New Delhi: In June 2017, the Indian Army and China’s People’s Liberation Army (PLA) came face-to-face in a military standoff over road construction in Bhutan’s Doklam Plateau. The standoff, which continued for over two months, had raised tensions on both sides. While a full-blown war was averted after careful negotiations, is a redux of the Doklam standoff possible? Chief of Army Staff (COAS) Bipin Rawat says that in the event of another stalemate, the Indian Army would be prepared.
“We recognise that China is a powerful nation, but let us not forget we are not a weak nation either,” the Army Chief said, while addressing reporters at the Indian Army’s annual press conference on Friday. Talking about the situation on the plateau now, the Army chief did not count out the possibility of another standoff in the Himalayan nation-state of Bhutan. “There used to be some minor construction activity in North Doklam earlier, but this year (2017) we saw a large amount of equipment and people supported by the PLA coming in. We felt that it was a change in status quo,” he said.
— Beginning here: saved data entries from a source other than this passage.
Calculated properties

When N2 W1 Zr1 in P4/mmm (at 4.5 GPa) is calculated with DFT (PBE), the density of states N(E) averaged over approximately E<sub>F</sub> ± 0.2 eV is 0.521 states/eV per atom and the mean Fermi speed is 6.055 10⁵ m/s.

We ran DFT (PBEsol) on L12 Ag<sub>3</sub>Au in Pm-3m and found that its density of states N(E) averaged over approximately E<sub>F</sub> ± 0.2 eV is 0.262 states/eV per atom and its mean Fermi speed is 10.76 10⁵ m/s.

Task: estimate the WC result for the (110) surface of tetragonal WSi2 (I4/mmm) (11.3 Å film).
Answer: calculated bandgap 0.00 eV
Experiment gives WSi2 (hexagonal, P6222) a band gap of 0.4 eV (film, from temperature dependence of resistivity, resistivity versus temperature).

Q: What does MACE-MPA-0 (machine-learned potential) give for a (11-20)-oriented surface of rhombohedral Zn2SSe (R3m) (3.9 Å slab)?
A: The E_surf is 0.26 J/m2.

Task: estimate the PET-OMat-S (machine-learned potential) result for a (11-20)-oriented surface of trigonal Sn2CuCoNb2 (P3m1) (4.3 Å slab).
Answer: E_surf 1.17 J/m2

Task: estimate the PET-MAD-S 1.6 (machine-learned potential) result for orthorhombic Hg2SSe (Pmc21).
Answer: cell volume per atom 27.9 A^3/atom

Task: estimate the GGA-PBE result for rhombohedral ZnHg4Se5 (R3m).
Answer: cell volume per atom 29.2 A^3/atom

Task: estimate the GGA-PBE result for LiBi (P4/mmm) (remark: doubtful).
Answer: DOS within ~0.2 eV of EF 0.321 states/eV per atom

Q: What does r2SCAN meta-GGA give for Li2CdGeS4 (Pmn21)?
A: The hole effective mass mh* harmonically averaged over directions is 0.839 m0.

Q: What does GGA-PBEsol give for Pt2GeSi (Pmn21)?
A: The cell volume per atom is 15.6 A^3/atom.

Task: estimate the HSE06 hybrid DFT result for a two-dimensional (2D) nanosheet of monoclinic ZrHf2Se6 (C2/m) (2L).
Answer: electron affinity χ 4.94 eV

Task: estimate the revPBE result for the (11-20) surface of Cd3S2Se (P3m1) (6.4 Å film) (remark: doubtful: it includes the strain energy of another functional's geometry).
Answer: E_surf 0.27 J/m2

Q: What does WC give for orthorhombic Ta2S5 (Pmmn) (remark: doubtful: it includes the strain energy of another functional's geometry)?
A: The formation enthalpy is -0.75 eV per atom.

Q: What does GGA-PBEsol give for neutral V_Mg in trigonal Zn3MgO4 (P3m1) (32-atom simulation cell, -2% equibiaxial strain parallel to (0001))?
A: The average outward displacement of the defect's nearest neighbors is 0.168 Å and the greatest distance moved by any host atom is 0.189 Å.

Simulation summary

[PBEsol ΔSCF on r2SCAN+rVV10 geometries] Si(100)-(2×1), with one OH and one H on each dimer, and every OH on the same side of the row, Cl atom (in AlCl; bonded to Al) of the adsorbed product of the step O-H* + O-AlCl2* → (O)2AlCl* + HCl (earlier: AlCl3 monomer binds at O-H and loses Cl as HCl), coverage 0.85 per nm² (remark: its lab check passed, but had no case like this; the product may have lower forms): Cl 2p3/2 binding energy (referenced to the vacuum level of the adsorbate-free surface, calibrated to one measured line) = 204.74 eV
[r2SCAN meta-GGA] NiSi (Pnma), MnP-type structure, axes b < a < c, in shear on (101) along [010], other stresses relaxed: length of the most stretched Ni–Ni bond at 0% shear strain = 2.686 Å, length of the most stretched Ni–Ni bond at 1.4% shear strain = 2.703 Å, length of the most stretched Ni–Ni bond at 3.5% shear strain = 2.731 Å, length of the most stretched Ni–Ni bond at 7% shear strain = 2.791 Å, length of the most stretched Ni–Ni bond at 8.8% shear strain = 2.830 Å, length of the most stretched Ni–Ni bond at 10.5% shear strain = 2.880 Å
[r2SCAN+rVV10] vacuum-separated Hf0.5Zr0.5O2 (010) slab containing 6 cation planes and constructed from the nonpolar orthorhombic structure (space group Pbcn), clean slab, Hf and Zr on alternating planes, indexed to a 4.9 × 5.7 × 5.2 Å bulk cell (remark: not checked against measurements): average bond length d_avg of O coordinated to 2 metal atoms at the surface with lower E_vac = 2.02 Å, mean Bader charge on O atoms coordinated by 2 cations on the lower-vacuum-level face = -1.27 e, average bond length d_avg of O coordinated to 3 metal atoms at the surface with lower E_vac = 2.08 Å, mean Bader charge on O atoms coordinated by 3 cations on the lower-vacuum-level face = -1.32 e
[r2SCAN+rVV10] clean NiAl(110), N atom (bonded to 3 C, and to Al of the surface) of intact adsorbed NMe3, adsorbed at a surface density of 1.08 × 10¹⁴ per cm²: length of the N–C bond = 1.48 Å, length of the N-Al bond to the substrate = 2.20 Å, height h above the top non-H atom of the adsorbate-free slab = 2.5 Å
[scalar-relativistic CCSD(T)] single gas-phase pair of neutral Zr and Bi atoms, ΔE = E_pair − ΣE_atom, lowest electronic state identified (remark: not checked against measurements; lacks spin-orbit coupling, which matters here): interatomic potential energy U(r) at r = 1.1 Å = 199.2 eV, interatomic potential energy U(r) at r = 1.2 Å = 134.7 eV, interatomic potential energy U(r) at r = 1.3 Å = 91.74 eV, interatomic potential energy U(r) at r = 1.4 Å = 62.61 eV, interatomic potential energy U(r) at r = 1.5 Å = 42.72 eV, interatomic potential energy U(r) at r = 1.6 Å = 29.13 eV
[detailed balance with unit sticking on r2SCAN+rVV10//rev-vdW-DF2] cyclo[C(CCH2)CHCHCHCH] adsorbed on the mixed Ru/Si-terminated (110) surface of CsCl-type RuSi (remark: the same calculation in rev-vdW-DF2 missed its lab check on binding energies): common logarithm of the desorption rate coefficient k_des in s⁻¹ at 200 °C = -10.1, common logarithm of the desorption rate coefficient k_des in s⁻¹ at 300 °C = -4.8, common logarithm of the desorption rate coefficient k_des in s⁻¹ at 400 °C = -1.2
[HSE06 ΔSCF on r2SCAN+rVV10 geometries] amorphous SiO2 surface with OH at an areal density of 4.1 nm⁻², surface O atom (bonded to Si, and to W of the adsorbate; 0.4 Å below the adsorbate-free surface's top heavy atom; one of 3 alike) beside the adsorbed product of the step O-H* + (O)2WF4* → (O)3WF3* + HF (earlier: WF6 binds at O-H and loses F as HF, then the grafted group loses F as HF to another O-H), adsorbed at a surface density of 0.69 × 10¹⁴ per cm² (remark: its lab check passed, but had no case like this; one small patch, and a learned potential made the glass; the surface is metastable, as it has a lower form; the product may have lower forms): O 1s binding energy (referenced to the vacuum level of the adsorbate-free surface, calibrated to one measured line) = 537.85 eV, XPS chemical shift of O 1s from the substrate component = -0.32 eV
[r2SCAN+rVV10] substitutional Ce_Hf defect at the (010) 180° domain wall of Pca2_1 HfO2, Pbca-like wall, tetragonal mode reversed, polar layers in registry, charge state 0, defect at (0, 0, 0) in the nonpolar parent cell, one defect per 53 Å² of wall: shortest Ce bond length at the most stable site at the domain wall = 2.13 Å, Bader charge of Ce at its most stable site at the domain wall = 2.41 e, d_min(Ce) in the preferred domain = 2.12 Å, q_Bader(Ce) in the preferred domain = 2.41 e
[RPBE] pseudomorphic Au film on Zr(0001) (remark: the same calculation in r2SCAN+rVV10 missed its lab check on wetting; the slab's magnetism may be an artefact): energy change per atom on transferring metal from its unstrained bulk to monolayer 1 (negative when it wets) = -1.04 eV, energy per atom to add ML 2, referenced to strain-free bulk metal = 0.12 eV, energy per atom to add ML 3, referenced to strain-free bulk metal = 0.20 eV, surface energy change Δγ at 1 ML, with the film metal referenced to its bulk = -1.80 J m-2, mean adatom binding energy in the first ML, gas-phase atom reference (positive = bound) = 3.49 eV, burial energy per atom of the first monolayer, below the substrate's top layer = 0.58 eV
[ωB97M-V//ωB97X-D3(BJ)] gas-phase dissociative attachment (e + FeCl2(CO)4 → CO + FeCl2(CO)3⁻) (remark: not checked against measurements): thermodynamic threshold energy at 0 K = -1.93 eV
[HSE06 hybrid DFT] β-Si3N4 (P63/m), Pd migration by the interstitial mechanism, path: the lowest for long-range travel along one line, charge 0 (remark: not checked against measurements): Em = 0.24 eV, pressure derivative of the migration barrier, dE_m/dP = 0.1 Å³, ∂Em/∂ε_biax in the (001) plane, tensile strain positive = -21 meV/%, dE_m/dε (uniaxial stress ∥ [100], tensile ε > 0) = -6 meV/%
[RPBE//rev-vdW-DF2] the reaction IrCl(CO)3* + SiI3* → Ir(CO)3* + SiClI3* on Si-terminated IrSi(011) (axes b < a < c) (remark: further bonds break past the saddle): transition-state energy relative to the separately adsorbed reactants = 1.50 eV
[r2SCAN+rVV10] uncovered Ti(0001) surface, etch step Cl2(g) → 2 Cl (each on 3 Ti) (Cl2 breaking its Cl-Cl bond), surface area of 1.19 nm² per cell (remark: not checked against measurements; no saddle was found; r2SCAN+rVV10's magnetism here may be an artefact): energy barrier from the start of the reaction path = 0.00 eV
[r2SCAN+rVV10//rev-vdW-DF2] reaction Ru(cyclo[C(CHCH3)CHCHCHCH])(EtCp)* → Ru(EtCp)* + cyclo[C(CHCH3)CHCHCHCH]* on Al-terminated RuAl(100) (remark: the same calculation in rev-vdW-DF2 missed its lab check; a bond is so stretched that an adsorbate may be little more than its pieces): ETS − EIS, with the adsorbed reactant as initial state = 0.21 eV
[rev-vdW-DF2] SiOCH(CH2N(CH3)2)(CH3) on Ni(111): minimum bond length from adsorbed-species nitrogen to surface nickel = 2.23 Å, minimum bond length from adsorbed-species silicon to surface nickel = 2.16 Å, largest C-C bond length inside the adsorbate = 1.54 Å, longest C-N bond length in the adsorbate = 1.49 Å, intra-adsorbate C–O bond length = 1.46 Å, intra-adsorbate O–Si bond length = 1.65 Å
[r2SCAN+rVV10] a parallel bilayer of MoSe2 sliding from AbA BcB to AbA CaC stacking, at -4% biaxial strain, sites lettered from the bottom, anions in capitals (remark: not checked against measurements): Frenkel-Kontorova shear soliton energy = 0.923 eV/nm, γDW (tensile, Frenkel-Kontorova) = 1.470 eV/nm, tensile soliton width (Frenkel-Kontorova model) = 7.73 nm
[LAK on r2SCAN geometries] low-density non-crystalline InGaZnO4 (mass density 5.53 g/cm³), O atom (bonded to 1 Ga and 2 Zn; 2.69 Å from the defect) at interstitial H (charge -1; as H on metal; nearest metals Zn at 1.6 Å, Zn at 1.7 Å, Zn at 2.5 Å, Zn at 2.9 Å and Zn at 3.1 Å) (remark: such values missed their lab check; a learned potential made the glass; usually not the lowest form at this charge; includes a lasting rearrangement of the glass; the sign means little, as η is near 1): NQCC C_Q for ¹⁷O = -4.29 MHz
[r2SCAN+rVV10] amorphous HfAl2O5, one He atom, at one cell's lowest site, centred 2.44 Å from the nearest atom of the undisturbed glass, closest contact He to O 2.51 Å (remark: not checked against measurements; a learned potential made the glass): incorporation energy E_inc (free-gas reference, negative means bound) = 0.14 eV, ZPE term in the dissolution energy = 0.05 eV
[RPBE//rev-vdW-DF2] an adlayer of atomic P on Al-terminated θ-CuAl2(001), 1.46 nm² cell (remark: not checked against measurements; the surface itself rearranges): mean reaction energy per adsorbate for forming the adlayer from PH3(g) and H2(g), at 5.5 nm⁻² = -1.26 eV, mean reaction energy per adsorbate for forming the adlayer from PH3(g) and H2(g), at 6.2 nm⁻² = -1.12 eV, mean reaction energy per adsorbate for forming the adlayer from PH3(g) and H2(g), at 6.8 nm⁻² = -0.98 eV, mean reaction energy per adsorbate for forming the adlayer from PH3(g) and H2(g), at 8.2 nm⁻² = -0.72 eV
[ωB97X-D3(BJ)] NbF5 + BH3 → NbHF4 + BH2F (gas-phase ligand exchange): length of the reacting Nb–F bond in the first reactant = 1.87 Å, Nb–F Mayer bond order in the first reactant (reacting bond) = 0.93, Hirshfeld charge q_Nb in reactant 1 = 1.16 e, B–H interatomic distance for the bond undergoing reaction in the second reactant = 1.20 Å, Mayer bond index for the B-H bond that reacts in the second reactant = 0.98, Hirshfeld (stockholder) charge of boron in the second reactant = 0.18 e
[RPBE on r2SCAN geometries] clean (100)-oriented tungsten surface, one impact of a neutral 15 eV He atom, incident along the normal, on a line that passes 0.55 Å from W at the top and 1.49 Å from W 1.5 Å below the top, slab at 0 K, at the moment of the greatest force on the projectile (remark: not checked against measurements; one trajectory, not a mean): E_pot relative to the resting slab plus the isolated projectile = 12.29 eV
[r2SCAN+rVV10] wurtzite GaN co-doped with Zn (4.17% of cation sites) and Si (4.17% of cation sites), unstressed, disorder represented by a single Ga44Zn2Si2N48 quasirandom cell: average effective coordination number of N = 3.9, mean interatomic distance from N to its bonded neighbors = 1.933 Å
[ωB97M-V//ωB97X-D3(BJ)] the gas-phase dissociation PH(NHMe)2⁺ → P(NHMe)2⁺ + H (remark: not checked against measurements): E_diss at 0 K = 1.08 eV
[DD-RSH-CAM] β-Ga2O3, Re_Ga, Wyckoff letter i, multiplicity 4, bonded to 6 O, mean bond length 2.00 Å: free-to-bound emission linewidth at 300 K (electron capture in charge state +2) = 0.76 eV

The Army, he said, was prepared. “They (The Chinese) have withdrawn from the site of the stalemate but beyond that, they have continued to maintain their position. The Chinese are still there in North Doklam, but the equipment has gone back. The equipment (is no longer there) and construction activities we saw in July are no longer happening. Temporary structures are still there but there is a reduction in manpower. However, there could be some movement once the winter months are over. So we have to be prepared, but the diplomatic efforts are still on,” General Rawat said.
The Chief, however, assured that non-military options were also being deployed to ease tensions with China. “Diplomatic engagement is happening with China rather well. We are also seeking the help of other counties in the region to ensure that we are not isolated. We also have to be prepared militarily. Too long we have focused on the western border, now it is time to build infrastructure on the Northern Border. We are also sincerely looking to increase our cyber security capabilities. We cannot allow our neighbours, Nepal, Bhutan, Sri Lanka, Bangladesh and Afghanistan, to drift away from us. On a military level, our engagement is of the highest order.”
He added that India had increased patrolling along its Northern border. “We have increased our patrolling intensity, so has the adversary (China). Sometimes a patrol goes through without clashes, sometimes when territory overlaps there may be clashes. But we have mechanisms in place with China to defuse any such incidents.”
Recalling the months of the standoff, General Rawat said that it was decided that to ensure unity of message during the Doklam standoff, India’s spokesperson on the confrontation would be the MEA (Ministry of External Affairs) spokesperson.